EFFE Laureate - Edinburgh Festival Fringe

18 August, 2017

Location: Edinburgh, United Kingdom
Director: Shona McCarthy
Dates: 2017/08/04 – 2017/08/28
Art Disciplines: Street arts, Circus, Dance, Theatre
Find out more about the festivals on their EFFE Profile and the Edinburgh Festival Fringe website.

To many the Edinburgh Fringe is the antithesis of a festival; uncurated, shambolic, insanely eclectic and limited only by the physical spaces able to pass the local Council's fire regulations.

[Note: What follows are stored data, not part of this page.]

| Formula | Case | Theory | Remark | Result |
|---|---|---|---|---|
| 4H-SiC | F_C, 4H polytype, charge +1, on the C site with 4 Si at 1.89 Å | DFT (r2SCAN) | - | Bader charge of Si (mean over 2 atoms 1.8 Å from the defect's centre) 2.79 e; Bader charge of Si (mean over 2 atoms 2.6 Å from the defect's centre) 2.05 e; Bader charge of C (mean over 4 atoms 2.6 Å from the defect's centre) -2.75 e; Bader charge of Si (mean over 2 atoms 2.9 Å from the defect's centre) 2.74 e; Bader charge of C (mean over 3 atoms 3.1 Å from the defect's centre) -2.69 e; Bader charge of C (one atom 3.2 Å from the defect's centre) -2.71 e |
| β-Si3N4(0001) with 6.0 NH2 and 6.0 NH per nm² | Si atom (in Cl2Si; bonded to 2 Cl, and to N and Si of the surface) of reacted SiCl2 (turned into Cl2H2NSi (with NH2 from the slab, on Si)), coverage 0.67 per nm² | r2SCAN on r2SCAN+rVV10 geometries | other products may be lower | Bader charge of Si (ground state) 1.80 e; Bader charge of Si (with the core hole, counting its charge) 1.47 e; adsorbate's gain of Bader electrons with the core hole (which overstates the charge transfer) 0.69 |
| Si(100)-(2×1) with the dangling bond of every dimer atom saturated by one H | surface Si atom (bonded to 3 Si, and to N of the adsorbate; level with the adsorbate-free surface's top heavy atom) beside the adsorbed product of the step Si-H* + HfCp(NMe2)3 → Si-NMe2* + HfH(C5H5)(NMe2)2, coverage 0.85 per nm² | r2SCAN on r2SCAN+rVV10 geometries | the product may have lower forms | Bader charge of Si (ground state) 0.91 e; Bader charge of Si (with the core hole, counting its charge) -0.27 e |
| a-SiO₂ with OH coverage of 4.1 nm⁻² | surface Si atom (bonded to 4 O, and to O of the adsorbate; 1.4 Å below the adsorbate-free surface's top heavy atom) beside intact adsorbed Ti(OMe)4, coverage 0.69 per nm² | r2SCAN on r2SCAN+rVV10 geometries | one small patch, and a learned potential made the glass; the surface is metastable, as it has a lower form | Bader charge of Si (ground state) 3.24 e; Bader charge of Si (with the core hole, counting its charge) 3.42 e |
| bare CoSi2(111), ending in a Si-Co-Si trilayer | surface Si atom (bonded to 3 Co and 3 Si, and to F of the adsorbate; 0.1 Å below the adsorbate-free surface's top heavy atom; one of 2 alike) beside reacted NF3 (split into N (on Co and Si) and 3 × F (on Si)), coverage 0.91 per nm² | r2SCAN on r2SCAN+rVV10 geometries | other products may be lower | Bader charge of Si (ground state) 1.18 e; Bader charge of Si (with the core hole, counting its charge) 0.41 e |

Computed values

With DFT (r2SCAN), we obtain for B4 Co1 Hf1 (#55) a NN B–B separation of 1.69 angstrom, a first-neighbor distance r(Co–B) of 2.12 angstrom and a first-neighbor distance r(Hf–B) of 2.47 angstrom.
Co3Ir2Si10 (R-3m, #166), (010)-plane biaxial strain: -2.4%, cell clamped out of plane / DFT (PBEsol) / average nearest-neighbour interatomic distance: 2.256 Å / shortest Ir nearest-neighbour distance: 2.381 Å / longest Ir–neighbour distance in the first coordination sphere: 2.467 Å
LaAgOS (P3m1), +6.75% shear strain between [1-100] and [0001] / DFT (PBE) / average nearest-neighbour interatomic distance: 2.425 Å / shortest Ag nearest-neighbour distance: 2.426 Å / longest Ag–neighbour distance in the first coordination sphere: 2.428 Å
AlAs, freestanding sheet / DFT (PBE) / average nearest-neighbour interatomic distance: 2.363 Å / separation of the outermost nuclei along the surface normal: 0.000 Å / lattice constant a: 4.093 Å / avg. NN distance at the As site (3 neighbors): 2.363 Å
Pd4GeSi (P-6m2), on the lattice of Ni4GeSi / DFT (PBE) / average nearest-neighbour interatomic distance: 2.363 Å / average Pd-site bond length (first coordination sphere): 2.564 Å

hexagonal Hf2S (P6_3/mmc) by r2SCAN+rVV10 => formation energy -1.20 eV/atom
tetragonal Ba4LaSbSe4 (I4/m), (310) face by r2SCAN => surface energy 0.36 J/m2
orthorhombic Ni2TaTe2 (Pnma) by r2SCAN => net magnetic moment 0.00 μB/atom
triclinic Li13N12Zn11 (P1), (212) face by r2SCAN => surface energy 0.87 J/m2
tetragonal AlAuPd2 (P4/mbm) by r2SCAN => volume 15.2 Å³/atom
monoclinic O7PbV2 (P2_1) by r2SCAN+U => calculated least direct gap 2.64 eV
triclinic Al3LiNaSbTe4 (P1) by HSE06 (remark: with a line 89% as strong at 281 cm⁻¹) => strongest infrared line in HSE06 309 cm⁻¹
hexagonal Sc4Sr3Zn10 (P-6m2) by PBEsol => formation energy -0.32 eV/atom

We ran HSE06-D3(BJ)//r2SCAN+rVV10 on the reaction O-AlEt2* + H2O + H2O → O-AlEt(OH)* + C2H6 + H2O (co-reactant's ligand exchange; following O-H* + AlEt3 → O-AlEt2* + C2H6; the grafted Al is bonded to one O and one OH of the surface) on α-cristobalite SiO2(101) with 4.9 single silanols per nm² (1.63 nm² cell) (remark: not checked against measurements) and found that its co-adsorption energy of the two molecules in the initial state, with negative values meaning binding is -1.52 eV, its reaction energy from separated reactants to separated products is -1.84 eV, its pre-desorption reaction energy, from separated reactants to adsorbed products is -3.07 eV and its energy required to desorb both gaseous products is 1.22 eV.
We ran transition-state theory on rev-vdW-DF2//r2SCAN+rVV10 on the reaction Si-H* + SiH2I2 → Si-SiH2I* + HI (ligand exchange on a hydrogen-ended surface) on Si(100)-(2×1)-H with singly H-terminated dimer atoms (periodic surface cell, 1.18 nm²) (remark: not checked against measurements) and found that its log10 of the reaction rate per free site in s⁻¹ from the gas at 1 Torr and 100 °C is -14.0, its log10 of the reaction rate per free site in s⁻¹ from the gas at 1 Torr and 200 °C is -10.8, its log10 of the reaction rate per free site in s⁻¹ from the gas at 1 Torr and 300 °C is -8.8, its log10 of the reaction rate per free site in s⁻¹ from the gas at 1 Torr and 400 °C is -7.3, its lg(k/s⁻¹), adsorbed state → TS, at 100 °C is -6.1 and its lg(k/s⁻¹), adsorbed state → TS, at 200 °C is -2.0.
We ran LAK on r2SCAN geometries on a Zn atom (bonded to 4 O; 2.42 Å from the defect) at interstitial H (charge -1; as H on metal; nearest metals Zn at 1.7 Å, Zn at 1.7 Å, Zn at 2.4 Å, Zn at 2.5 Å and Zn at 3.0 Å) in amorphous InGaZnO4 cooled from the melt at 270 K/ps (remark: such values missed their lab check; a learned potential made the glass; usually not the lowest form at this charge) and found that its ⁶⁷Zn quadrupole coupling C_Q (eQV_zz/h) is 30.9 MHz.
When the band of the bend of CH bonded to C and Si (the higher in wavenumber of 2 such; one mode per cell) at the reacting site after the step C2H2(g) → C2H2* (at the two atoms of one dimer (bare Si and bare Si)) on otherwise H-covered 3C-SiC(001)-2×1 (supercell cross-section 1.5 nm²) is calculated with r2SCAN+rVV10 (remark: the product may have lower forms), the vibrational frequency in the harmonic approximation is 1264 cm⁻¹ and the harmonic frequency with H replaced by D is 1045 cm⁻¹.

To others it is the ultimate extravaganza of democratic showmanship – if you believe enough in your work to cover the costs (which are significant), you're welcome to try your luck.

It started as a refuseniks' event – when eight hopeful groups turned up to the first Edinburgh Festival and were not included; in retrospect an unfortunate decision because it reinforced the tendency to see the 'high' arts as elitist and antidemocratic. Nonetheless, for 70 years the Fringe has shaken up the British art and entertainment establishment, and been the nursery for most of the talent that succeeds and much of the dross that does not.

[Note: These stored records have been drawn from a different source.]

Ge2ZrSnO6 in P4/mmm / HSE06@PBE / theoretical band gap: 3.02 eV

Computed values

Compound; System; Functional; Remark; Adsorption energy penalty vs. the clean surface (positive = weaker binding) [eV]
Mo(C₆H₆) adsorbed on O-precovered Mo(110) with 8.0 O atoms per nm²; slab cell with a surface area of 1.12 nm²; rev-vdW-DF2; "this method missed its lab check on clean surfaces; it binds differently on the clean surface"; 0.84
CH₃OH/Ru(0001) with 1.9 EtCp nm⁻² preadsorbed; slab cell with a surface area of 1.59 nm²; rev-vdW-DF2; "this method missed its lab check on clean surfaces; the clean surface's cell may differ in width; it binds differently on the clean surface"; 0.21
NH₂NH adsorbed on the Rh(111) surface with 1.3 preadsorbed acetylacetonate ligands per nm²; 1.57 nm² cell, acac: acetylacetonate; RPBE//rev-vdW-DF2; "the same calculation in rev-vdW-DF2 missed its lab check on clean surfaces; the clean surface's cell may differ in width"; -0.04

compound	space group	system	theory	remark	highest zone-center phonon frequency [cm⁻¹]
Hf3CuN4	Pm-3m	-	PET-MAD-S 1.6 (machine-learned potential)	without LO-TO splitting	532
YNi2Si2	I4/mmm	-1% biaxial strain in the (110) plane	PBEsol	without LO-TO splitting	415
Ga4As3Sb	Amm2	-	r2SCAN	without LO-TO splitting	259
BaWF6	Fm-3m	-	r2SCAN	without LO-TO splitting	633
YHBr2	P63/mmc	-2.4% biaxial strain in the (0001) plane	rVV10	without LO-TO splitting	1200
PdLaSb	F-43m	-	r2SCAN	without LO-TO splitting	143
ZrInGa2	I-4m2	-	PBEsol	without LO-TO splitting	222
L12 CoNi3	-	ε_biax = +1.6% in the (001) plane	r2SCAN	doubtful: the cells may be in different spin or electronic states, so their differences needn't come from the stated change; without LO-TO splitting	306
RhCuAl6	Cmmm	-	PBEsol	without LO-TO splitting	371
AuAg9	P4/mmm	-	EAM (force field)	without LO-TO splitting	172
AlGa4PSb4	R3m	-	r2SCAN	without LO-TO splitting	348
Ca2SF2	P-3m1	+4.5% [0001]/[1-100] shear strain	PET-OMat-S (machine-learned potential)	without LO-TO splitting	321
AgCu3Cl4	I-42m	ε_biax = -0.8% in the (001) plane	LDA	without LO-TO splitting	266
C3BrN	P21/m	at 2 GPa	PBEsol+D3	without LO-TO splitting	2273
Sn4SiGe3	Pmm2	+2.25% [001]/[100] shear strain	PBEsol	without LO-TO splitting	331
Rh2MgYGe2	P-3m1	-	HSE06	without LO-TO splitting	337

The sheer scale of the modern Edinburgh Fringe is boggling; this year you will need to navigate through 3,398 shows (of which 686 are free) at 300 venues given by 53,232 performers from 58 nations. 35% of the events are classed as comedy, 28% theatre and 14% music.

Shona McCarthy, its Director but emphatically not its Artistic Director, describes the phenomenon as “collaborative, collegiate and distinctive”. Her job is not to pick the shows but to put the mechanisms in place for helping producers find spaces and bedrooms, sell tickets, manage the media and make the most of their time in the city. She is not worried by giving up the right to pick the programme. “I get a bigger buzz out of enabling other people to put on work judged by themselves.” 

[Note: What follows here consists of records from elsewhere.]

Computed values

GdNbO<sub>4</sub> (gadolinium orthoniobate) (I4<sub>1</sub>/a) by r²SCAN → mean Bader charge on gadolinium atoms 2.25 e, mean Bader charge on niobium atoms 2.78 e, mean Bader charge on oxygen atoms -1.26 e
IrBrCl<sub>3</sub> (Cc) by r2SCAN+rVV10 → mean Bader charge on iridium atoms 1.10 e, mean Bader charge on bromine atoms -0.12 e, mean Bader charge on chlorine atoms -0.32 e
MoMnCo (Imma) by r²SCAN → mean Bader charge on molybdenum atoms 0.40 e, mean Bader charge on manganese atoms 0.15 e, mean Bader charge on cobalt atoms -0.55 e
Sr<sub>2</sub>Cu<sub>3</sub>Sn<sub>5</sub> (Ibam) by r²SCAN → mean Bader charge on strontium atoms 1.39 e, mean Bader charge on copper atoms -0.38 e, mean Bader charge on tin atoms -0.33 e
DFT results

At the ωB97M-V//ωB97X-D3(BJ) level, gaseous Si(SH)3 (name: tris(sulfanyl)silicon) shows a Si 3p share of the extra electron's orbital in the relaxed anion of 39 %, a S 3p share of the extra electron's orbital in the relaxed anion of 30 %, a Si 3s share of the extra electron's orbital in the relaxed anion of 23 %, a H 1s share of the extra electron's orbital in the relaxed anion of 5 % and a root-mean-square radius of the extra electron's orbital in the relaxed anion of 2.1 Å.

In reality the Fringe is at best a massaged democracy and, although the Fringe Society does not choose works or artists, there is a considerable degree of management. It is a market place but the competition for stall space means that those with the deepest pockets get the best spots.

The prime locations are managed as festivals within a festival by four (at the last count) large production companies – led by Assembly, which under William Burdett-Coutts first saw the potential when it took over the city's Assembly Rooms in the mid 1980s and now, like the others – Pleasance, Underbelly and Gilded Balloon - has a grip on a catalogue of halls and pavilions. These production companies pick and choose, not just on the basis of ready money, but on artistic and audience potential; refusing plenty of applicants and allocating spaces and (most importantly) time slots many months in advance.

For the true independent presenter the race is then on to find a church hall, a schoolroom, a tent or the back room of a bar that is prepared to let you in. There are advantages in sharing venues, of course, because it also helps share the costs of lighting, sound and front of house staff. Getting an audience, though, is a matter of word of mouth and pounding the pavements, spending hours on the Royal Mile and Princes Street handing out flyers.

The real sense of equality is felt by the performers. Pulling a crowd is hard – while there are plenty of sell-outs, some years the average house is below ten people – so there is a fellow feeling among those taking to the stage. Celebrities who would not bother to say hello to lesser names in London, will be happy to share a bottle in the Scottish capital.

I have performed, presented, had a play shown at and reviewed the Fringe intermittently for over thirty years and it is tough (on the liver, the pocket, the feet and the mind) but it is also hugely exhilarating. As one of the distinguished jurors for EFFE said (a juror whom I first met when he was acting there as a teenager), the Fringe is “still so bizarrely exceptional and so inclusive of students, amateurs, professionals and internationals – so incredibly open to people making it themselves – it demands recognition.”

From the audience's point of view, Shona McCarthy doesn't believe they really notice which of the concurrent festivals they are going to. “They don't see the divisions. For most people it's all just 'the festival'. In a day they are likely to drop into the Fringe, the Book Festival and the International Festival. I just want them to see as much as they can.”